Technologies for handling massive structured or semi-structured data have been researched extensively in database communities. However, the real-world data are largely in the form of unstructured text, posing a great challenge to their management and analysis as well as their integration with semi-structured databases. Recent developments of deep learning methods and large pre-trained language models (PLMs) have revolutionized text mining and processing and shed new light on structuring massive text data and building a framework for integrated (i.e., structured and unstructured) data management and analysis.
In this tutorial, we will focus on the recently developed text mining approaches empowered by PLMs that can work without relying on heavy human annotations. We will present an organized picture of how a set of weakly supervised methods explore the power of PLMs to structure text data, with the following outline:
(1) An introduction to pre-trained language models that serve as new tools for our tasks;
(2) Mining topic structures: unsupervised and seed-guided methods for topic discovery from massive text corpora;
(3) Mining document structures: weakly supervised methods for text classification;
(4) Mining entity structures: distantly supervised and weakly supervised methods for phrase mining, named entity recognition, taxonomy construction, and structured knowledge graph construction;
(5) Towards an integrated information processing paradigm.

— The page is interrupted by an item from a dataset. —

Task: estimate the HSE06+D3 result for AuPO2 (Pm).
Answer: cell length a 4.369 angstrom, cell length b 2.741 angstrom, c-axis lattice parameter 5.263 angstrom, D_calc 6.963 g/cm³, average nearest-neighbour interatomic distance 1.688 angstrom and lattice parameter β (conventional cell) 100.5 deg

Task: estimate the r²SCAN result for hexagonal YSi₂.
Answer: cell length a 4.081 angstrom, c-axis lattice parameter 3.981 angstrom, D_calc 4.195 g/cm³, average nearest-neighbour interatomic distance 2.599 angstrom and average nearest-neighbor distance around Si (CN = 3) 2.356 angstrom
In the lab, YSi2 (P6/mmm) shows a = 3.83, c = 4.14 Å (diffraction) and a density of 4.265 g/cm³ (hexagonal, X-ray).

Yu Zhang is a Ph.D. candidate in Computer Science from UIUC. His research focuses on weakly supervised text mining with structural information. He received the Yunni & Maxine Pao Memorial Fellowship (2022) and WWW Best Poster Award Honorable Mention (2018). He has delivered tutorials in IEEE BigData’19, KDD’21, AAAI’22, and KDD’22.
Yunyi Zhang is a Ph.D. candidate in Computer Science from UIUC. His research focuses on weakly supervised text mining, text classification, and taxonomy construction. He has numerous research publications at KDD, WWW, WSDM, ACL, and EMNLP.
Jiawei Han is the Michael Aiken Chair Professor in Computer Science from UIUC. His research areas encompass data mining, text mining, data warehousing, and information network analysis, with over 1000 research publications. He is Fellow of ACM, Fellow of IEEE, and received numerous prominent awards, including ACM SIGKDD Innovation Award (2004) and IEEE Computer Society W. Wallace McDowell Award (2009). He delivered 50+ conference tutorials, including VLDB’19 and KDD’20-22 tutorials on a similar theme.